As you can see we are not using __m256 datatype that represent those 256 bit registers we spoke about, thats also why the j loop now increments 8 by 8. In the accumulation we use the fmadd instructions which just means Fused Multiply Add and its a special instruction that performs a multiplication and addition at the same time plus it is also a vector instruction.

An iteration of how this would work can be seen here (assuming vector of 4 elements for simplicity):

With this implementation we get… 136 GFLops, you might be starting to think that this is quite dumb as we are each step of the way introducing complexity and worsening the performance but this has an easy explanation and I promise you next time we will surely get a speed-up.

^^^^

Your goal –
Using the text on the fmadd instructions, answer these short questions.
(a) What does Fused Multiply Add perform at the same time?
(b) How many elements is the vector assumed to have for simplicity?
(c) What GFLops figure does the implementation get?

Extracted information –
^^^^

Relaxed surfaces of Ca2AgSi3 (Fmmm)

Miller indices refer to the conventional cell with roughly a = 8.3 Å, b = 8.6 Å, c = 14.4 Å. A slab's termination, or an adsorbate's site, needn't be the most stable one. Unless it was free, the lattice is the bulk crystal's, which may come from another functional.

A (111) slab (4 Ag, 8 Ca and 12 Si atoms), relaxed in r2SCAN:
24
Lattice="5.9947 0 0 -2.8693 7.7753 0 0 0 24.2329" pbc="T T F"
Si 1.382 4.894 7.487
Ag 2.979 1.073 7.747
Ca -1.485 5.949 8.043
Ca -0.085 2.281 8.077
Si 1.592 7.029 8.288
Si 2.858 3.394 8.415
Si 2.878 7.617 10.191
Si 4.259 3.821 10.266
Ca 1.337 4.92 10.711
Ca 2.733 1.002 10.761
Ag -0.262 2.098 11.207
Si -1.728 5.984 11.157
Ag -0.251 6.532 13.026
Si 1.216 2.646 13.076
Ca 4.146 3.71 13.522
Ca 2.75 7.629 13.472
Si 2.604 1.013 14.042
Si 1.224 4.809 13.967
Si 2.624 5.236 15.818
Si 3.89 1.601 15.945
Ca 0.973 2.681 16.19
Ca -0.427 6.349 16.156
Ag 2.503 7.557 16.486
Si 4.101 3.736 16.746

A (111) slab (4 Ag, 8 Ca and 12 Si atoms), relaxed in r2SCAN:
24
Lattice="5.9947 0 0 -2.8693 7.7753 0 0 0 24.2835" pbc="T T F"
Si -1.797 6.03 7.69
Si -0.332 2.012 7.758
Ca 2.866 3.27 7.959
Ca 1.41 7.128 7.951
Si 1.253 0.446 8.362
Ag -0.123 4.365 8.493
Ag 2.926 1.073 10.188
Si 1.535 4.984 10.282
Ca -0.109 2.171 10.847
Ca -1.538 6.052 10.812
Si 2.817 3.311 11.273
Si 1.426 7.076 11.272
Si 4.313 3.861 13.011
Si 2.921 7.626 13.011
Ca 2.723 0.99 13.437
Ca 1.282 4.885 13.472
Si -1.791 5.953 14.002
Ag -0.313 2.089 14.096
Ag -0.133 6.572 15.79
Si 1.36 2.716 15.921
Ca 4.328 3.809 16.332
Ca 2.873 7.667 16.324
Si 2.946 1.149 16.525
Si 1.541 4.907 16.593

A (010) slab (6 Ag, 12 Ca and 18 Si atoms), relaxed in r2SCAN:
36
Lattice="8.2878 0 0 -4.137 7.1814 0 0 0 28.0055" pbc="T T F"
Ca 4.144 0 7.93
Ca 2.075 3.591 7.873
Ag 6.238 1.208 9.688
Si 2.039 1.262 9.668
Si 4.098 2.446 9.697
Si 0.053 4.735 9.697
Si 2.112 5.92 9.668
Ag -2.088 5.974 9.688
Si 0.049 2.424 9.755
Si 4.102 4.757 9.755
Ca 0 0 11.849
Ca 4.144 0 11.842
Ca -2.069 3.591 11.837
Ca 2.075 3.591 11.846
Si 2.024 1.172 14.003
Si 6.279 1.166 14.003
Si 0.01 2.333 14.003
Ag 4.148 2.392 14.003
Ag 0.003 4.79 14.003
Si 4.141 4.848 14.003
Si -2.128 6.015 14.003
Si 2.127 6.01 14.003
Ca 0 0 16.156
Ca 4.144 0 16.164
Ca -2.069 3.591 16.169
Ca 2.075 3.591 16.159
Ag 6.238 1.208 18.317
Si 2.039 1.262 18.338
Si 0.049 2.424 18.25
Si 4.098 2.446 18.309
Si 0.053 4.735 18.309
Si 4.102 4.757 18.25
Si 2.112 5.92 18.338
Ag -2.088 5.974 18.317
Ca 4.144 0 20.075
Ca 2.075 3.591 20.132

A (110) slab (8 Ag, 16 Ca and 24 Si atoms), relaxed in r2SCAN:
48
Lattice="5.9947 0 0 0 14.3509 0 0 0 26.9662" pbc="T T F"
Ca 1.244 0 7.598
Si 4.112 1.139 7.561
Si 4.112 13.212 7.561
Si 5.684 2.253 8.871
Si 5.684 12.098 8.871
Ca 2.735 3.379 8.998
Ca 2.735 10.972 8.998
Ag 5.844 4.646 9.151
Ag 5.844 9.705 9.151
Si 1.425 6.029 10.352
Si 1.425 8.321 10.352
Ca 4.139 0 10.521
Si 1.042 1.171 10.508
Si 1.042 13.18 10.508
Ca 4.342 7.175 10.571
Ag 2.577 2.377 12.001
Ca 5.584 3.566 11.999
Si 2.62 4.84 11.978
Si 2.62 9.51 11.978
Ca 5.584 10.785 11.999
Ag 2.577 11.974 12.001
Si 4.061 6.008 13.411
Ca 1.124 7.175 13.405
Si 4.061 8.343 13.411
Ca 0.977 0 13.561
Si 4.035 1.167 13.555
Si 4.035 13.184 13.555
Si 5.476 2.335 14.988
Ca 2.511 3.609 14.967
Ag 5.519 4.798 14.966
Ag 5.519 9.553 14.966
Ca 2.511 10.741 14.967
Si 5.476 12.016 14.988
Ca 3.754 0 16.395
Ca 3.957 7.175 16.446
Si 1.059 6.005 16.458
Si 1.059 8.346 16.458
Si 0.676 1.146 16.614
Si 0.676 13.205 16.614
Ag 2.251 2.529 17.815
Ag 2.251 11.821 17.815
Ca 5.361 3.797 17.968
Ca 5.361 10.554 17.968
Si 2.412 4.923 18.095
Si 2.412 9.428 18.095
Si 3.984 6.036 19.405
Ca 0.857 7.175 19.368
Si 3.984 8.315 19.405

^^^^

Answer to the problem –
(a) It performs a multiplication and an addition at the same time.
(b) The vector is assumed to have 4 elements.
(c) The implementation gets 136 GFLops.